Systemic risk is an issue of great concern in modern financial markets as well as, more broadly, in the management of complex business and engineering systems. It refers to the risk of collapse of an entire complex system, as a result of the actions taken by the individual component entities or agents that comprise the system. We investigate the topic of systemic risk from the perspectives of measurement, structural sources, and risk factors. In particular, we propose an axiomatic framework for the measurement and management of systemic risk based on the simultaneous analysis of outcomes across agents in the system and over scenarios of nature. Our framework defines a broad class of systemic risk measures that accommodate a rich set of regulatory preferences. This general class of systemic risk measures captures many specific measures of systemic risk that have recently been proposed as special cases, and highlights their implicit assumptions. Moreover, the systemic risk measures that satisfy our conditions yield decentralized decompositions, i.e., the systemic risk can be decomposed into risk due to individual agents. Furthermore, one can associate a shadow price for systemic risk to each agent that correctly accounts for the externalities of the agent's individual decision-making on the entire system. Also, we provide a structural model for a financial network consisting of a set of firms holding common assets. In the model, endogenous asset prices are captured by the marketing clearing condition when the economy is in equilibrium. The key ingredients in the financial market that are captured in this model include the general portfolio choice flexibility of firms given posted asset prices and economic states, and the mark-to-market wealth of firms. The price sensitivity can be analyzed, where we characterize the key features of financial holding networks that minimize systemic risk, as a function of overall leverage. Finally, we propose a framework to estimate risk measures based on risk factors. By introducing a form of factor-separable risk measures, the acceptance set of the original risk measure connects to the acceptance sets of the factor-separable risk measures. We demonstrate that the tight bounds for factor-separable coherent risk measures can be explicitly constructed.

........

According to the abstract on systemic risk, what captures endogenous asset prices in the structural model when the economy is in equilibrium?

Data segment:

........

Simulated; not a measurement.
{"material": "amorphous Hf₆₁La₃₁Zr₈ oxide", "nominal_atomic_percent": {"Hf": 21.44, "La": 10.9, "O": 64.85, "Zr": 2.81}, "how_its_cells_were_made": "The learned potential PET-MAD-S 1.6 cooled 6 melts of about 99 atoms (starting temperature 4200 to 4500 K) at 97 to 280 K/ps, with its pressure corrected to DFT's, to 45% of their starting temperature, and then to 300 K in a few ps. VASP, in r²SCAN+rVV10 without spin, then relaxed each glass's atoms and volume at 0 K. Springs kept the hot anions from pairing. So fast a quench leaves more disorder than a real glass has, and the composition may really crystallise or unmix.", "cell": "Number 5 of 6. One cell's values scatter about the glass's.", "atoms_in_the_cell": {"Hf": 21, "La": 10, "O": 63, "Zr": 3}, "structure": {"method": "A learned potential's quench, last relaxed in r²SCAN+rVV10 by our DFT code.", "cubic_cell_side_angstrom": 11.04, "positions_angstrom": {"Hf": [[6.81, 3.81, 1.35], [4.93, 1.59, 9.27], [7.92, 2.91, 9.37], [4.03, 7.68, 6.72], [2.39, 0.89, 3.43], [1.27, 8.9, 5.11], [2.11, 6.66, 0.94], [3.13, 4.01, 6.71], [8.84, 8.43, 6.66], [3.97, 9.29, 2.48], [9.77, 5.24, 0.67], [1.99, 3.37, 9.48], [1.2, 3.62, 3.18], [8.44, 7.5, 9.63], [7.94, 1.23, 6.62], [2.0, 0.27, 10.98], [4.91, 10.6, 5.95], [6.52, 8.09, 4.43], [10.44, 1.81, 0.74], [2.23, 0.23, 7.19], [4.65, 8.95, 10.3]], "La": [[11.03, 3.0, 6.27], [9.71, 6.54, 3.9], [3.81, 5.66, 3.76], [10.1, 10.75, 9.05], [10.25, 8.76, 1.15], [4.79, 5.63, 9.66], [6.73, 5.11, 6.49], [0.85, 6.81, 8.68], [5.23, 2.26, 3.93], [7.07, 0.15, 0.77]], "O": [[9.23, 2.35, 7.86], [9.99, 8.35, 8.41], [7.7, 3.27, 5.33], [5.74, 8.88, 6.54], [8.84, 1.2, 10.51], [4.23, 0.45, 7.74], [2.27, 5.14, 10.38], [5.68, 9.23, 1.16], [6.36, 0.8, 5.52], [8.56, 10.15, 2.2], [10.38, 4.18, 4.25], [0.5, 2.21, 10.08], [5.41, 10.83, 10.07], [7.76, 7.57, 2.89], [7.03, 4.58, 8.75], [6.36, 7.74, 10.16], [9.7, 1.41, 2.58], [4.11, 0.37, 2.43], [8.42, 4.64, 2.42], [3.16, 1.78, 10.35], [10.79, 9.18, 3.57], [5.18, 9.66, 4.13], [1.36, 1.34, 1.62], [0.84, 1.9, 4.32], [6.11, 5.44, 0.5], [8.46, 6.83, 0.57], [10.93, 6.48, 1.79], [10.62, 7.76, 5.82], [5.21, 7.44, 2.9], [2.18, 5.09, 2.22], [8.64, 3.65, 0.09], [5.32, 6.69, 5.38], [1.0, 7.79, 10.72], [7.69, 7.24, 7.82], [3.82, 8.01, 8.72], [3.05, 9.51, 6.39], [9.31, 1.3, 5.11], [2.3, 9.92, 3.68], [6.23, 2.51, 10.74], [1.23, 4.53, 7.94], [3.96, 3.43, 8.63], [2.44, 7.28, 5.49], [6.67, 1.8, 8.17], [3.86, 5.75, 7.41], [8.0, 6.86, 5.4], [0.01, 10.81, 0.24], [3.12, 9.77, 0.46], [1.91, 4.35, 5.13], [10.94, 3.67, 1.48], [4.01, 7.18, 0.3], [8.17, 9.43, 4.91], [3.07, 2.83, 3.23], [1.58, 10.79, 9.01], [9.99, 5.92, 9.79], [5.55, 4.27, 2.81], [8.68, 9.33, 10.46], [2.6, 7.72, 2.53], [1.97, 2.23, 7.35], [7.17, 2.1, 2.48], [8.54, 10.48, 7.29], [0.61, 10.49, 6.23], [3.42, 0.86, 5.26], [4.75, 3.88, 5.62]], "Zr": [[6.49, 7.29, 1.28], [8.8, 2.93, 3.65], [9.44, 10.64, 3.85]]}}, "density": {"method": "The volume that VASP's r²SCAN+rVV10 gave after the learned potential's quench.", "known_error": "It was 4% from the measured density (root mean square) in 45 oxide glasses and dense films.", "g_per_cm3": 7.92}, "thermal_conductivity": {"method": "Calculated by the harmonic theory of Allen and Feldman, in r²SCAN+rVV10 without spin, by our plane-wave PAW DFT code. That relaxed the cell's atoms again at its volume, to 0.003 eV/Å, and found its force constants by perturbation theory, at 500 eV and Γ. They were interpolated to 4×4×4 wavevectors, with the long-ranged forces of the Born charges. A mode's diffusivity sums its couplings to the others by the heat flux, and we gave that sum's delta function a Gaussian's standard deviation of 1.1 meV, which is four spacings of the lower half of the modes. The modes have Bose–Einstein statistics, and the structure is frozen at every temperature. Anharmonicity, the long free paths of sound waves, any electrons' heat and a film's interfaces are left out.", "known_error": "It usually reads low, and it failed its check on films. For about 55 bulk oxide glasses at room temperature, it gave a median 0.8 of the measured value, and 0.65 to 1.1 for eight in ten. About a quarter of those were measured as diffusivities, which we multiplied by our own heat capacities. For 19 oxide and nitride films the median was 0.8 too, but that range was 0.5 to 1.6, and it predicted the changes between one laboratory's films no better than assuming none. In–Zn and In–Ga–Zn oxides read 0.45 to 0.75, and no oxide of Hf or Zr could be checked. Other temperatures are nearly unchecked, and the cold values can be much lower still, as Si₃N₄'s was at 100 K.", "at_300_k_w_per_m_k": 0.77, "along_x_y_and_z_at_300_k_w_per_m_k": [0.7, 0.763, 0.847], "by_temperature_w_per_m_k": {"100 K": 0.404, "150 K": 0.545, "200 K": 0.648, "250 K": 0.72, "300 K": 0.77, "400 K": 0.831, "500 K": 0.865, "600 K": 0.884}}, "dielectric_response": {"method": "Perturbation theory in r²SCAN+rVV10 by our DFT code, on a shifted 2×2×2 mesh, with the ions' part from the harmonic modes at Γ. One soft mode can dominate that part in a cell.", "known_error": "These weren't themselves checked against measurements. In 356 oxide cells both constants were a median 2% above those of a method in VASP, whose static constant erred by about 25% against measured oxides. That one was 1.6 to 1.8 times too high for five of nine films with much La or Zr, and only 0.4 to 0.6 of the four highest measured constants, those of Nb₂O₅, SrTa₂O₆, LaLuO₃ and a bismuth borate.", "electronic_dielectric_constant": 4.26, "static_dielectric_constant": 21.1, "mean_born_charges_e": {"Hf": 4.93, "La": 4.22, "O": -2.55, "Zr": 4.88}}, "notes_on_the_results": {"remarks": ["1 of the 6 melts showed Bragg peaks at first, and ended amorphous only when cooled again, faster."]}, "run_times": ["r²SCAN+rVV10 relaxation, perturbation theory with a field and Allen–Feldman sums in our DFT code (97 atoms): 799 s on 16 vCPUs (AMD EPYC)."]}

........

The answer: The marketing clearing condition.